• **Task statement**:
Every line in the data below from the one containing "PBE+D3(BJ) run on Mo1" down to the one containing "In's site, an", both included, must be retyped exactly; no other line is to appear.

*** Provided records Section Begins ***

First-principles data

GGA-PBEsol run on As1 Rb1 Te2 in P4/mbm finished: volume per atom = 33.9 Å3/atom
SevenNet-l3i5 (machine-learned potential) run on Co6 Ta1 V1 in P-6m2 finished: volume per atom = 11.5 Å3/atom
LAK run on Al2 Cu1 Ir1 in P4/mmm, 2 GPa finished: volume per atom = 13.3 Å3/atom
PET-OMat-S (machine-learned potential) run on CoPd3Ni2Si3 in I-4m2, at 12 GPa finished: volume per atom = 13.6 Å3/atom
PBE+D3(BJ) run on Mg1 Sn3 in P63/mmc finished: volume per atom = 24.9 Å3/atom
PBE+D3(BJ) run on Mg2 O4 Si1 in I4/mmm finished: volume per atom = 9.1 Å3/atom; vs experimental value: Mg2 O4 Si1 (Pnma): volume 10.34 Å³/atom (diffraction)
GFN1-xTB (tight binding) run on Ge2Si in C2/m, at 2 GPa finished: volume per atom = 22.9 Å3/atom
GGA-PBEsol run on filled skutterudite LaRu4P12, under biaxial strain of -1% in the (001) plane finished: volume per atom = 15.1 Å3/atom
MACE-MPA-0 (machine-learned potential) run on Ba1 O3 Si1 in Amm2, under biaxial strain of -2% in the (001) plane finished: volume per atom = 13.6 Å3/atom
PBE+D3(BJ) run on Mo1 Re1 Se4 in P-6m2 finished: volume per atom = 19.4 Å3/atom
PET-MAD-S 1.6 (machine-learned potential) run on Mg2 Pb1 Sr1 in P4/mmm (remark: doubtful: it relaxed to a cell whose proportions differ from the given one's by over 8%) finished: volume per atom = 30.3 Å3/atom
SevenNet-l3i5 (machine-learned potential) run on In2 Pd1 Sn1 in P3m1 finished: volume per atom = 24.1 Å3/atom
{"compound": "rock-salt ZrN", "space_group": "Fm-3m", "system": "O on N's site", "method": "r²SCAN", "remark": "not checked against measurements", "triply degenerate eigenvalue of the elastic dipole tensor (> 0 for dilatation of the crystal) [eV]": 0.5}
{"compound": "InAl7N8", "space_group": "Cm", "system": "Fe on In's site, an ordered alloy", "method": "HSE", "nearest-neighbor Fe-N distance (charge state +1) [Å]": 1.88, "Δr(Fe) from the lattice site, q = +1 [Å]": 0.02, "nearest-neighbor Fe-N distance (charge state 0) [Å]": 1.94, "Δr(Fe) from the lattice site, q = 0 [Å]": 0.02, "nearest-neighbor Fe-N distance (charge state -1) [Å]": 2.02, "Δr(Fe) from the lattice site, q = -1 [Å]": 0.02}
{"compound": "orthorhombic La₅Ni₆In₁₁", "space_group": "No. 65", "system": "r2SCAN-relaxed structure, c < a < b", "method": "LAK", "vF (Fermi-surface average) [×10⁵ m/s]": 3.74}
{"compound": "wurtzite AlN alloyed with Sr and Ti at 4.17% and 4.17% of the cation sites, respectively", "system": "fully relaxed, single Al₄₄Sr₂Ti₂N₄₈ SQS", "method": "r²SCAN", "remark": "the same calculation in HSE06 missed its lab check", "calculated energy band gap (counting any defect levels) [eV]": 2.79}
{"compound": "Ir3Ta", "space_group": "Pm-3m", "system": "superlattice intrinsic stacking fault on (111), with a shift of 1/3[-1-12]", "method": "LDA on r2SCAN geometries", "remark": "the same calculation in r2SCAN missed its lab check", "fault energy per unit area [mJ/m²]": -4.9}
{"compound": "cubic Rh", "space_group": "No. 225", "system": "uniaxial tension along [111] superimposed on a constant hydrostatic tensile stress of 2 GPa, other stress components relaxed, stress and strain relative to the hydrostatic state", "method": "r²SCAN", "remark": "run without spin, though a magnetic state lies lower at the highest stress; past the first instability in r2SCAN", "lateral strain ε_lat normal to the plane containing the load axis and [11̄0] at 25% longitudinal tensile strain [%]": -3.2}
{"compound": "interstitial O₂ molecule in InGaZnO₄ (amorphous, low density, 5.24 g/cm³)", "system": "site: beside a void, form at q = 0: triplet O₂, metal bonds: none on either O, EC − EF = 0 eV, reference: O₂(g)", "method": "HSE", "remark": "a learned potential made the glass; not checked against measurements, and a related check on crystals missed; without dispersion; one site in one model", "E_form, charge state 0 [eV]": 0.02, "E_form, charge state -1 [eV]": 0.29, "E_form, charge state -2 [eV]": -0.39}
{"compound": "bare NiSi (010) substrate (Pnma axes, b < a, c)", "system": "surface Si atom (bonded to H, 4 Ni and Si; 0.1 Å above the adsorbate-free surface's top heavy atom) beside reacted SiH3 (split into SiH2 (on Ni and Si) and H (on Si)), at a coverage of 0.89/nm²", "method": "r2SCAN+rVV10", "remark": "the thin slab distorts; the surface is metastable, as it has a lower form; other products may be lower", "d_Si-H [Å]": 1.50, "Si-Ni bond length (min) [Å]": 2.27, "d_max(Si–Ni) [Å]": 2.36, "bonded Si–Si distance [Å]": 2.59}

Within GW (G₀W₀@PBE), monoclinic HfZrS$_{2}$Se$_{2}$ in Cm (+2.25% uniaxial strain along [001], other dimensions held) is found to have a theoretical band gap of 1.27 eV.
orthorhombic RuCo$_{2}$TiSi$_{8}$ in Pmmm (on the lattice of RuCo2NiSi8) was studied in r²SCAN, where its mean distance to the nearest neighbour equals 2.279 Å and its mean distance from the Ti site to its 8 nearest neighbours equals 2.479 Å.
trigonal LiMg$_{2}$ in P$\bar{3}$m1 was studied in PBEsol, where its density of states within about 0.2 eV of the Fermi level equals 0.439 states/eV per atom.
Within PET-MAD-S 1.6 (machine-learned potential), cubic Cs$_{2}$LiBiBr$_{6}$ in Fm$\bar{3}$m is found to have a volume of 34.9 Å³ per atom.
Within PBEsol, BaLiAgGeSe4 in I-4 (+1% uniaxial strain along [001]) (remark: without LO-TO splitting) is found to have a top optical phonon of 322 cm⁻¹.
Pb3Zr2TiO9 in Amm2 (-4.5% biaxial strain in the (100) plane) was studied in PBE, where its theoretical band gap equals 2.58 eV.
Pb6S5Se in P-3m1 was studied in MACE-MPA-0 (machine-learned potential), where its lowest optical phonon at the zone centre (negative if imaginary) equals 15.68 cm⁻¹.
Within BLYP, monoclinic ordered Sn$_{0.5}$Si$_{0.5}$O$_{2}$ in P2 is found to have a theoretical band gap of 2.32 eV.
With PET-MAD-S 1.6 (machine-learned potential), we obtain for Fr2LuAgI3Br3 [Fmm2] (remark: doubtful: the cell and its end members may not have kept one structure) a ΔH_mix relative to Fr2LuAgBr6 (Fm-3m) and Fr2LuAgI6 (Fm-3m) of 7.723 meV atom⁻¹.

DFT results

r²SCAN predicts that Bi3Pt4La4Sb [Imm2, orthorhombic] has a formation energy of -1.13 eV/atom.

PET-MAD-S 1.6 (machine-learned potential) gives AlIrHfMg [F-43m, cubic] a formation energy of -0.60 eV/atom.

*** Provided records Section Ends ***

• **Output for this task**:
PBE+D3(BJ) run on Mo1 Re1 Se4 in P-6m2 finished: volume per atom = 19.4 Å3/atom
PET-MAD-S 1.6 (machine-learned potential) run on Mg2 Pb1 Sr1 in P4/mmm (remark: doubtful: it relaxed to a cell whose proportions differ from the given one's by over 8%) finished: volume per atom = 30.3 Å3/atom
SevenNet-l3i5 (machine-learned potential) run on In2 Pd1 Sn1 in P3m1 finished: volume per atom = 24.1 Å3/atom
{"compound": "rock-salt ZrN", "space_group": "Fm-3m", "system": "O on N's site", "method": "r²SCAN", "remark": "not checked against measurements", "triply degenerate eigenvalue of the elastic dipole tensor (> 0 for dilatation of the crystal) [eV]": 0.5}
{"compound": "InAl7N8", "space_group": "Cm", "system": "Fe on In's site, an ordered alloy", "method": "HSE", "nearest-neighbor Fe-N distance (charge state +1) [Å]": 1.88, "Δr(Fe) from the lattice site, q = +1 [Å]": 0.02, "nearest-neighbor Fe-N distance (charge state 0) [Å]": 1.94, "Δr(Fe) from the lattice site, q = 0 [Å]": 0.02, "nearest-neighbor Fe-N distance (charge state -1) [Å]": 2.02, "Δr(Fe) from the lattice site, q = -1 [Å]": 0.02}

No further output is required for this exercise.